The Standard & Poor's 500-stock index has declined 5.3% since President Barack Obama was re-elected on Nov. 6, and debt from high-yielding companies is now suffering, too.

"The closest thing in fixed-income to equity is high-yield, so it's taking a hit," said Michael Mutti, credit strategist at Stifel, Nicolaus & Co. "It's not panic selling, but some people are taking chips off the table."

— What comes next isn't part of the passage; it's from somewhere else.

DFT results

HSE06 on r2SCAN geometries gives rhombohedral Al$_{2}$O$_{3}$ [R-3c, No. 167] (α-Al2O3 structure type, tensile axis ∥ [2-1-13], other σ$_{ij}$ = 0) (remark: on a coarse k-mesh that may miss the band edges) a band gap at the r2SCAN maximum stress of 6.94 eV. HSE06 on r2SCAN geometries gives cubic C [Fd-3m, No. 227] (pulled along [111] under a steady isostatic pressure of 8 GPa, otherwise free to deform, stress and strain zeroed after pressurization) (remark: on a coarse k-mesh that may miss the band edges) a band gap at the r2SCAN maximum stress of 1.45 eV. HSE06 on r2SCAN geometries gives an ordered alloy with Ge substituting for 1 of 16 Si atoms in Si [Fd-3m, No. 227] (F-43m Si$_{15}$Ge cell, zero net charge, (111)[11-2] shear deformation with all other strains free to relax) (remark: on a coarse k-mesh that may miss the band edges) a band gap at the r2SCAN peak stress (highest occupied to lowest unoccupied level, zero if the solute adds carriers) of 0.00 eV. HSE06 on r2SCAN geometries gives an ordered alloy with C on 1 of 8 P sites in InP [F-43m] (neutral In8P7C cell of symmetry F-43m, in tension along [111], other stresses relaxed) (remark: on a coarse k-mesh that may miss the band edges) a band gap at the r2SCAN peak stress (highest occupied to lowest unoccupied level, zero if the solute adds carriers) of 0.00 eV. HSE06 on r2SCAN geometries predicts that cubic GaAs [F-43m, No. 216] ([111] tensile deformation with full transverse and shear relaxation) (remark: on a coarse k-mesh that may miss the band edges) has a band gap at the r2SCAN maximum stress of 0.14 eV. HSE06 on r2SCAN geometries predicts that monoclinic HfO$_{2}$ [P2$_{1}$/c, No. 14] (baddeleyite structure, a < b < c, β = 100°, (110)[001] shear, all other stress components relaxed) (remark: on a coarse k-mesh that may miss the band edges) has a band gap at the r2SCAN maximum stress of 5.70 eV. r²SCAN gives the β-Ga$_{2}$O$_{3}$ (110) twin boundary (remark: from thin grains and few k-points, so it can be tenths of an eV off; a lower structure may exist) a computed band-gap energy of 2.82 eV. r²SCAN predicts that hexagonal Si$_{3}$N$_{4}$ [P6$_{3}$/m, No. 176] (structure type β-Si$_{3}$N$_{4}$, shear loading on (11-20) parallel to [0001], other σ$_{ij}$ = 0) (remark: on a k-mesh that may miss the band edges) has a computed band gap at 0% shear strain of 4.99 eV, a computed band gap at 1.4% shear strain of 5.00 eV, a computed band gap at 3.5% shear strain of 5.01 eV, a computed band gap at 7% shear strain of 5.07 eV, a computed band gap at 10.5% shear strain of 4.96 eV and a computed band gap at 14% shear strain of 4.76 eV. HSE06 on r2SCAN geometries gives CdTe [F-43m] (in shear on (111) along [11-2], other stresses relaxed) (remark: on a coarse k-mesh that may miss the band edges) a band gap at the r2SCAN maximum stress of 0.53 eV. r²SCAN gives cubic MgO [Fm-3m, No. 225] ([110] tensile deformation with full transverse and shear relaxation) (remark: on a k-mesh that may miss the band edges; past the first instability in r2SCAN) a computed band gap at 32.5% tensile strain of 2.56 eV. HSE predicts that the (221)[1-10] STGB in rutile SnO$_{2}$ (remark: from thin grains and few k-points, so it can be tenths of an eV off; the two grains' band edges are offset, which narrows the gap) has a computed band-gap energy of 2.51 eV, a highest occupied level minus bulk valence band maximum of 0.26 eV and an energy of the lowest empty state relative to the bulk conduction-band edge of -0.12 eV. r²SCAN predicts that an ordered alloy with Si substituting for 1 of 8 Al atoms in AlN [P6$_{3}$mc, No. 186] (hexagonal wurtzite, P3m1-symmetric Al$_{7}$SiN$_{8}$ cell with no net charge, stretched along [0001], free of lateral and shear stress) (remark: run without spin, though a magnetic state lies lower at the highest stress; on a k-mesh that may miss the band edges) has a computed E$_{LUMO}$ − E$_{HOMO}$ at tensile strain ε = 12.5% (0 in case of carrier doping by the impurity) of 0.00 eV, a computed E$_{LUMO}$ − E$_{HOMO}$ at tensile strain ε = 13.8% (0 in case of carrier doping by the impurity) of 0.00 eV and a computed E$_{LUMO}$ − E$_{HOMO}$ at tensile strain ε = 15% (0 in case of carrier doping by the impurity) of 0.00 eV. HSE predicts that the Σ25 (430)[001] symmetric tilt grain boundary in diamond-cubic Ge (remark: from thin grains and few k-points, so it can be tenths of an eV off; may depend on the cell's size) has a computed band-gap energy of 0.32 eV, a highest occupied level minus bulk valence band maximum of 0.09 eV and an energy of the lowest empty state relative to the bulk conduction-band edge of -0.31 eV. r²SCAN predicts that rhombohedral NbLiO$_{3}$ [R3c, No. 161] (LiNbO$_{3}$-type phase, stretched in the [2-1-10] direction under uniaxial stress conditions) (remark: on a k-mesh that may miss the band edges) has a computed band gap at 8.1% tensile strain of 3.85 eV, a computed band gap at 8.7% tensile strain of 3.84 eV, a computed band gap at 10% tensile strain of 3.83 eV and a computed band gap at 12.5% tensile strain of 3.87 eV. r²SCAN predicts that mode I cleavage on (100) in cubic NaCl [Fm-3m, No. 225] (both surfaces Na–Cl terminated, initial interplanar distance 2.80 Å at the cleavage plane) (remark: on a k-mesh that may miss the band edges) has a computed bandgap at a rigid opening displacement of 0.15 Å of 5.97 eV, a computed bandgap at a rigid opening displacement of 0.3 Å of 5.92 eV, a computed bandgap at a rigid opening displacement of 0.45 Å of 5.87 eV, a computed bandgap at a rigid opening displacement of 0.6 Å of 5.82 eV, a computed bandgap at a rigid opening displacement of 0.8 Å of 5.74 eV and a computed bandgap at a rigid opening displacement of 1.05 Å of 5.65 eV. PBEsol + non-self-consistent spin-orbit coupling on rescaled r2SCAN geometries predicts that a free-standing 0.74 nm diameter [100] nanowire of PtSi [Pnma] (16 atoms per repeat, as Pt8Si8) (remark: partly reconstructed from the ideal cut) has a computed bandgap of 0.04 eV. In the lab, undoped PtSi (B31, Pnma) shows a band gap of 0 eV (a metal, no gap).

Total returns on below-investment-grade bonds--also known as high-yield or "junk" bonds--have fallen 0.57% since the election results, according to a Barclays index. Compared with returns on equities, that is a small decline. But bond spreads--the extra yield these bonds pay compared with safe-haven Treasurys--widened by 0.50 percentage point from Oct. 22 through Wednesday. That was the sharpest increase since spreads widened 1.24 percentage points from May 3 to June 5.

More pessimistic news on the U.S. economy or the European debt situation could prolong this slump and push spreads another 0.75 percentage point wider, driving the market into its worst downturn this year, said Marty Fridson, chief executive of New York financial-research firm Fridson Vision LLC.

High-yield bonds have rallied for most of the year, delivering a total return of more than 12.8% since Jan. 1 despite a series of unexpected global events. But that has pushed bond prices to rich levels that make them "vulnerable," Mr. Fridson warned clients via email Thursday.

Exchange-traded funds reflect the uncertainty. Investors pulled $711 million out of junk-bond ETFs from last Thursday to Wednesday, marking the second-largest weekly outflow since 2008, according to J.P. Morgan Chase & Co.

Junk bonds tend to mimic moves in the equity market, so some investors say a junk selloff is no surprise as investors focus on the looming fiscal cliff--automatic tax increases and spending cuts that could drive the economy into a recession if Congress doesn't act.

But bonds are less volatile than equities because they are higher in a company's capital structure, so debtholders are less likely to lose money if a company goes bust, said Brian Jacobsen, chief portfolio strategist of the investments group at Wells Fargo Funds Management.

"Even if we go off the fiscal cliff, I doubt that it will compromise the ability of many issuers to meet debt-service obligations," he said.

Still, conditions weakened enough for Bombardier Inc. (BDRBF) to pull a $1 billion debt offering Thursday, a day after Standard & Poor's Ratings Services cut the aircraft maker's credit rating by a notch, to BB.

A representative for the Montreal-based company confirmed the deal had been pulled because proposed terms were "not satisfactory." She declined further comment.

The postponement was probably a wise move, said Mary Talbutt-Glassberg, portfolio manager and trader at Davidson Trust Co. in Pennsylvania. "Folks don't like headlines with a downgrade when a deal is being issued," she said, noting the company's stock has fallen 16% over the past five days. "The stock has to settle down a little to help support the bond deal."